🤖 AI Summary
This work addresses the limitation of current reinforcement learning agents that rely solely on sparse outcome-based rewards, which impedes effective evaluation of intermediate reasoning steps and hinders performance on complex tasks. To overcome this, the authors propose Agent-RRM, a multidimensional reward model that introduces, for the first time, a structured feedback mechanism tailored to the reasoning process. This mechanism comprises explicit reasoning trajectories, focused critiques, and holistic scores. Three integration strategies are developed: reasoning-enhanced refinement (Reagent-C), reward-augmented guidance (Reagent-R), and unified feedback integration (Reagent-U).

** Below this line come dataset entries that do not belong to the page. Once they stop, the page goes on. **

Calculated properties

Task: estimate the DFT-PBE result for Ta2W2Mo [I4mm] (+1% biaxial strain in the (001) plane).
Answer: relative change in the (001) interplanar spacing -0.787 %

Q: What does DFT-PBEsol give for tetragonal chromium(III) tantalate [I4₁md] (+2% biaxial strain in the (001) plane)?
A: The relative change in the (001) interplanar spacing is -1.417 %.

Q: What does DFT-PBEsol give for tetragonal BST 50/50 [P4mm] (+3% biaxial strain in the (001) plane) (remark: doubtful)?
A: The relative change in the (001) interplanar spacing is -2.372 %.

Task: estimate the DFT-PBE result for tetragonal Hf₂Ti₃C₂N₃ [I4/mmm] (+0.8% biaxial strain in the (001) plane).
Answer: relative change in the (001) interplanar spacing -0.319 %

Task: estimate the DFT-PBEsol result for tetragonal TiZrBa₂O₆ [P4mm] (+3% biaxial strain in the (001) plane).
Answer: relative change in the (001) interplanar spacing -1.982 %

Task: estimate the DFT-PBE result for SrCaTiO4 [I4mm] (-2% biaxial strain in the (001) plane).
Answer: relative change in the (001) interplanar spacing 1.459 %

Q: What does DFT-PBEsol give for tetragonal Sn₄PbS₅ [I4/mmm] (-0.75% biaxial strain in the (001) plane)?
A: The relative change in the (001) interplanar spacing is 0.152 %.

Task: estimate the DFT-PBE result for MnCoNi4Al4 [P4mm] (+3% biaxial strain in the (001) plane).
Answer: relative change in the (001) interplanar spacing -3.687 %

Q: What does DFT (r2SCAN) give for tetragonal ruthenia [P4₂/mnm] (-2.4% biaxial strain in the (001) plane)?
A: The relative change in the (001) interplanar spacing is 1.716 %.

Q: What does DFT-PBE give for tetragonal Al₃As₂Sb [I-4m2] (+1% biaxial strain in the (001) plane)?
A: The relative change in the (001) interplanar spacing is -0.968 %.

Task: estimate the DFT-PBEsol result for FePd3Cu3Al [P-4m2] (+1.6% biaxial strain in the (001) plane).
Answer: relative change in the (001) interplanar spacing -1.998 %

Task: estimate the DFT-PBEsol result for tetragonal SnMg₂SiN₄ [I-4] (-1% biaxial strain in the (001) plane).
Answer: relative change in the (001) interplanar spacing 1.381 %

Task: estimate the DFT-PBE result for tetragonal ZrHfGe₂O₈ [I-4] (+0.8% biaxial strain in the (001) plane).
Answer: relative change in the (001) interplanar spacing -0.693 %

Task: estimate the DFT (LDA) result for KBaTi2O6 [P4/mmm] (+1.6% biaxial strain in the (001) plane).
Answer: relative change in the (001) interplanar spacing -1.050 %

Task: estimate the DFT (LDA) result for tetragonal Ni₃Pt₃CoMn [P-4m2] (-0.75% biaxial strain in the (001) plane).
Answer: relative change in the (001) interplanar spacing 0.833 %

Task: estimate the DFT-PBE result for Sr2RuTiO6 [P4/mmm] (+0.8% biaxial strain in the (001) plane).
Answer: relative change in the (001) interplanar spacing -0.494 %

Q: What does DFT-PBE give for tetragonal NaInO [P4/mmm] (+1.5% biaxial strain in the (001) plane)?
A: The relative change in the (001) interplanar spacing is -0.267 %.

Q: What does DFT (r2SCAN) give for scheelite thorium orthogermanate (-1.5% biaxial strain in the (001) plane)?
A: The relative change in the (001) interplanar spacing is 1.575 %.

Q: What does DFT-PBEsol give for tetragonal Ni₂FeGe [P4/mmm] (+1% biaxial strain in the (001) plane) (remark: not the ground state)?
A: The relative change in the (001) interplanar spacing is -0.952 %.

Task: estimate the DFT-PBE result for Hf2SiN4 [I-42d] (-2.4% biaxial strain in the (001) plane).
Answer: relative change in the (001) interplanar spacing 1.958 %

Q: What does DFT-PBE give for tetragonal Ni₂Fe₂N [P4/mmm] (+2.4% biaxial strain in the (001) plane)?
A: The relative change in the (001) interplanar spacing is -1.541 %.

Task: estimate the DFT-PBE result for tetragonal MnCuAs (-3% biaxial strain in the (001) plane).
Answer: relative change in the (001) interplanar spacing 2.160 %

Q: What does DFT-PBEsol give for tetragonal NiCoFe₂ [P4/mmm] (+2% biaxial strain in the (001) plane)?
A: The relative change in the (001) interplanar spacing is -2.514 %.

Q: What does DFT-PBEsol give for Sr3Ru2O5Br2 [I4/mmm] (+1.5% biaxial strain in the (001) plane)?
A: The relative change in the (001) interplanar spacing is -3.443 %.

Extensive experiments across twelve benchmarks demonstrate that Reagent-U substantially enhances agent reasoning capabilities, achieving state-of-the-art accuracy of 43.7% on GAIA and 46.2% on WebWalkerQA, significantly outperforming existing approaches.
📝 Abstract
Agentic Reinforcement Learning (Agentic RL) has achieved notable success in enabling agents to perform complex reasoning and tool use. However, most methods still relies on sparse outcome-based reward for training. Such feedback fails to differentiate intermediate reasoning quality, leading to suboptimal training results. In this paper, we introduce Agent Reasoning Reward Model (Agent-RRM), a multi-faceted reward model that produces structured feedback for agentic trajectories, including (1) an explicit reasoning trace , (2) a focused critique that provides refinement guidance by highlighting reasoning flaws, and (3) an overall score that evaluates process performance. Leveraging these signals, we systematically investigate three integration strategies: Reagent-C (text-augmented refinement), Reagent-R (reward-augmented guidance), and Reagent-U (unified feedback integration). Extensive evaluations across 12 diverse benchmarks demonstrate that Reagent-U yields substantial performance leaps, achieving 43.7% on GAIA and 46.2% on WebWalkerQA, validating the effectiveness of our reasoning reward model and training schemes. Code, models, and datasets are all released to facilitate future research.